The diary extracts are from Wilkie Collins Memoirs of the Life of William Collins, R.A. London 1848, II pp120-123.

[Monday] 22nd [January 1838].—To Pompei. Remarkably fine day; a most gratifying sight, full of the deepest interest to me. The most striking object I beheld was the Amphitheatre: the scenery around it is sublime, especially Vesuvius, whose original and beautiful shape was sacrificed to fulfil an act of Divine justice, in ending such scenes of cruelty and vice as existed in this profligate city ere it was destroyed.* As an instance of what may be termed the grand, wholly without reference to the moral degredation [sic] of the entertainments prepared for the people in ancient times, one can conceive nothing more striking than the vast assemblies that once congregated in this spot, which is worthy of an assemblage of Christians meeting for purposes of worship—the most glorious of all the scenes this state of existence can be susceptible of.

Wilkie adds in a footnote: 
*The shape of Vesuvius is said to have been materially altered for the worse by the eruption which destroyed Pompei.

Pompeii is famed for its voluptuous images

[Tuesday] 23rd [January 1838].—Went with our companions of yesterday, Sir Henry Russell, Lady Russell, and their son Henry, to Vietri. Thence, in a boat, to —, and walked to Amalfi. The next day proceeded to the Valley of the Mills, and afterwards to Ravello, returning by Scala. The whole of this little tour was highly impressive: I never saw such fine scenery before: the Valley of the Mills presents a picture at every step ; the picturesque buildings, and the lofty crags, and old castles in ruins, are most romantic: the road to Ravello full of beauty and grandeur; 

The road from Ravello to Scala.

Ravello itself unlike anything I ever beheld. Here we saw, in the Duomo, the celebrated marble pulpit, with mosaics as fresh as if they had only been done a few years. 

The 13C pergamo or high pulpit in the Duomo, Ravello

From this we crossed a magnificent valley: the view from the terrace, at the back of a little miserable house where the guides stayed for refreshment, was quite beautiful.
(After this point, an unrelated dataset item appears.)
formula & symmetry & case & method & maximum first-shell Ce–neighbour separation r_max [Å] & strain component in the direction normal to (001) [%] \\
\hline
CeNi4Si & Cmmm, no. 65 & +0.75% equibiaxial strain in (001) & GGA-PBE & 3.248 & -0.626 \\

Scala itself was full of melancholy grandeur; old Saracenic castles, churches, and other buildings, offering endless food for the painter and the poet. Stopped at the cathedral, where a miserable, dirty old woman showed us a nasty mitre, worked all over with pearls and precious stones. 

Scala, and the back of its Duomo, across the valley from Ravello

Descended, by ten times ten thousand steps,  

There are in fact about 2000 steps on the route from Scala to Amalfi

to the cathedral of Amalfi, a rude building, very showy, and in miserable taste, with antique columns of all orders, patching up a temple fit only for those who crowd its neighbourhood— beggars, and dirty, ignorant, vulgar-looking priests. The approach to this building is by about a hundred steps. 

The front of the Doumo, Amalfi, rebuilt in the late C19

Arrived at Amalfi, you pass through covered filthy ways, up steps to the cliff; and then, by endless steps again, to the inn—a convent twenty-four years ago, but now happily turned to a useful purpose. Dined in a large room, formerly the refectory; and slept in a room about ten feet square, once the dormitory of a monk. The cloisters, the garden, etc., afford many interesting scenes for the pencil. How much I regret not having it in my power to study these, I dare not say. Here, but for my illness in the autumn of last year, I should probably have spent many weeks.

The Albergo Cappuccino, in the hill above Amalfi

[Thursday] 25th [January 1838].—Returned to Naples by Vietri, La Cava, Annunciata, etc. The new road from Amalfi to Vietri, along the cliff, about five hours’ ride upon asses, was agreed by all to be most magnificent. Crags and castles, valleys and fishing-towns, goatherds, the most picturesque figures with loads of sticks, and mules and their drivers occasionally enlivening the scene, produced altogether the most enchanting pictures. Here, too, they show you, built in a sort of grotto made by magnificent overhanging crags, the remains of the ‘Casa de S. Andrea.’ A good deal of rain in the early part of our ride; the last half, pretty fine.

Mules still used for transport in the hilly towns.